Wednesday, June 19, 2019

Antiregular families

Set systems can be classified by their degree multisets. Regular families are the set systems in which the degree of each union member is equal, antiregular families by contrast are the set systems for which the degree of every union member is different. Progression families like {{0} {0 1} {0 1 2} {0 1 2 3}} are antiregular because the degree of each union member is different from the others. Kuratowski pairs, rather they are equal like {{0}} or distinct like {{0} {0 1}} are also antiregular.



Antiregular families characterize the total orderings on a set (all preorders and graphs can be described as set systems), but not the total preorderings because preorders can have elements that are equal and indistinguishable. The total ordering on the set can be recovered from the multiset alone by the ordering of the multiplicities of the multiset, which is the basis of the multiset theoretic definition of the ordered pair. The corresponding progression family then be recovered from the multiset by the total ordering, which means antiregular families a special case of family that can be recovered directly from their multisets.

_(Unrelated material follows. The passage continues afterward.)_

DFT-r2SCAN predicts that LiCuAl$_7$O$_{14}$H$_5$ (R3m, No. 160) has a minimum principal piezoelectric strain coefficient for a field along the polar axis of 3.6 pC/N, a largest shear component of the piezoelectric tensor d$_{ij}$ of 19.3 pC/N and a k²_max (thickness-shear mode) of 14.1 %. DFT-r2SCAN predicts that orthorhombic lanthanum gallate has an E$_{form}$ of -2.97 eV per atom. DFT-r2SCAN gives MgTa2B6 (R-3m) a mass per unit volume of 9.19 g cm⁻³, a signed distance to the hull of all other phases (positive above) of -76 meV per atom, a cohesive energy per atom of 6.72 eV per atom and a density of states at the Fermi energy of 0.08 per eV per atom. DFT-r2SCAN predicts that Pb$_6$ZrO$_8$ (P2$_1$/c, No. 14) has a modulus of rigidity (G) of 16 GPa and a Young's modulus E of 40 GPa. AMSET without the carriers' screening of phonons (r²SCAN's bands fitted to HSE06's, with spin-orbit coupling) predicts that In$_2$SbP (I$\bar{4}$2d, No. 122) has an n-type carrier mobility at 300 K computed with AMSET of 6151 cm² V⁻¹ s⁻¹, an n-type PF_max at 300 K calculated with AMSET of 8.1 μW/(cm K²), an AMSET thermopower at n = 10¹⁹ cm⁻³ and T = 300 K of -47 μV/K, a peak n-type ZT at 300 K with an assumed lattice thermal conductivity of 0.21, an AMSET electron mobility along the second-best axis at 300 K of 5882 cm² V⁻¹ s⁻¹ and an inverse electron lifetime due to polar phonons in the impurity-free crystal at 300 K of 4.7 per ps. r²SCAN+rVV10 gives Ag$_2$HgZn$_2$ (I4mm, No. 107) a mass per unit volume of 11.01 g cm⁻³, a signed distance to the hull of all other phases (positive above) of 57 meV per atom, a cohesive energy per atom of 2.07 eV per atom and a density of states at the Fermi energy of 0.22 per eV per atom. r²SCAN+rVV10 gives rhombohedral AgBiSe2 (R-3m) a bulk modulus B of 66 GPa. DFT-HSE06 gives ZrTeSe2 (P21/m) a calculated E$_g$ (direct) of 0.18 eV and a calculated band gap in the presence of spin-orbit coupling of 0.06 eV. r²SCAN+rVV10 gives Be$_2$AsI (I$\bar{4}$2d, No. 122) a net magnetization of 0.00 Bohr magnetons per atom. DFT-r2SCAN gives Re$_2$OsC (P$\bar{6}$m2, No. 187) a TDDFT reflectance at 58.4 nm of 42.1 %, a TDDFT reflectance at 30.4 nm of 0.99 %, a 1/α at 58.4 nm (TDDFT) of 4.0 nm and a 1/α at 30.4 nm (TDDFT) of 26.5 nm. rev-vdW-DF2 predicts that Sb$_8$Te$_9$ (P$\bar{3}$m1, No. 164) has a mass per unit volume of 6.33 g cm⁻³, a signed distance to the hull of all other phases (positive above) of 1 meV per atom and a density of states at the Fermi energy of 0.02 per eV per atom. r²SCAN+rVV10 gives In7As5S3 (Cm) an E$_{form}$ of -0.46 eV per atom. DFT-r2SCAN gives SrGe2 (I41/amd) (spin-orbit: if heavy) an Allen-Dynes logarithmic average frequency ω$_{ln}$ (r2SCAN, any SOC correction included) of 9.2 meV, a clean-limit λ$_L$ (r2SCAN, SOC-corrected where applicable) of 79 nm, a clean-limit coherence length (r2SCAN, with any SOC correction) of 53 nm, a r2SCAN Fermi-surface spread of the superconducting gap Δ$_k$, including any spin-orbit correction of 34 % and a product λ⟨ω²⟩ of EPC constant and mean square phonon frequency in r2SCAN, with any SOC correction of 148 meV². DFT-r2SCAN predicts that a (112) slab of RhGa$_3$ (Cmcm, No. 63) has a surface energy σ of 1.10 J/m^2. HSE06, on the structure from r²SCAN+U, of the electrons alone, at long wavelengths predicts that Rh$_{11}$VO$_{18}$ (P3, No. 143) has a refraction index of 2.918 and a birefringence magnitude of 0.117. DFT-r2SCAN predicts that RbIrTaO6 (Imm2) (temperature: 300) (remark: without scattering by spins) has a κ$_L$ along the highest-κ direction at 300 K (r2SCAN, BTE) of 1.83 W/(m K), an average lattice thermal conductivity κ$_L$ at 300 K without isotope scattering (Boltzmann transport equation, r2SCAN) of 1.71 W/(m K), a κ$_L$ along a at 300 K (BTE, r2SCAN) of 1.69 W/(m K), a lattice thermal conductivity along the b axis at 300 K (BTE, r2SCAN) of 1.72 W/(m K) and a c-axis lattice thermal conductivity at 300 K from the Boltzmann transport equation with r2SCAN of 1.82 W/(m K). DFT-r2SCAN predicts that a (211) slab of Ta$_6$PtAl (Pm$\bar{3}$, No. 200) has a work function Φ of 4.10 eV. r²SCAN, for the best-conducting or the mean polarisation gives Li$_2$CrTi$_9$N$_{12}$ (Cmmm, No. 65) (wavelength: 633, thickness: 10) (remark: above a zero of ε1 at 1.65 eV that is too damped to count) an energy of the first plasmon for the polarisation of highest conductivity or averaged over polarisations of 12.36 eV. the bands' velocities (r²SCAN, with PBEsol's spin-orbit correction) gives Rb$_3$Au$_3$Zn$_4$ (P$\bar{3}$m1, No. 164) (spin-orbit: if heavy) a bare plasma frequency from the r2SCAN functional, after any correction for spin-orbit effects of 4.38 eV. r²SCAN+U gives CsNiO$_2$ (P6/mmm, No. 191) an E$_{form}$ of -1.13 eV per atom. DFT-r2SCAN predicts that Pt$_5$AsSe$_3$ (P2$_1$, No. 4) has a calculated band gap E$_g$ of 0.00 eV. DFT-r2SCAN predicts that Sc$_2$C$_3$ (I$\bar{4}$3d, No. 220) has a width of the photon-energy range with indefinite permittivity of 0.00 eV, a CIE 1976 a,b chroma of 10, a L* of 78, a CIELAB red–green component of 2, a CIELAB yellow-blue coordinate b* of 10 and a smallest principal value of ħω_p of 1.50 eV. DFT-r2SCAN gives TiTaRu4AlSi (R3m) (temperature: 300) (remark: without scattering by electrons) a κ$_L$ along the highest-κ direction at 300 K (r2SCAN, BTE) of 16.82 W/(m K), an average lattice thermal conductivity κ$_L$ at 300 K without isotope scattering (Boltzmann transport equation, r2SCAN) of 17.20 W/(m K), a κ$_L$ along a at 300 K (BTE, r2SCAN) of 16.82 W/(m K), a lattice thermal conductivity along the b axis at 300 K (BTE, r2SCAN) of 16.82 W/(m K) and a c-axis lattice thermal conductivity at 300 K from the Boltzmann transport equation with r2SCAN of 13.09 W/(m K). DFT-HSE06 gives SrCd$_3$O$_4$ (R$\bar{3}$m, No. 166) a calculated band gap E$_g$ of 1.82 eV.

The same properties don't occur for sets of multisets, as sets of multisets can take a variety of forms besides progressions for example like {{0}, {1,1}}. Progressions of multisets which can be used to characterize sequences in pure multiset theory aren't always antiregular like with {{0},{0,1},{0,1,1}} which is equal to (0 1 1). This is actually a regular progression of multisets rather then an antiregular one which shows that this property of recoverability from the multiset does not apply sets of multisets like it does to sets of sets.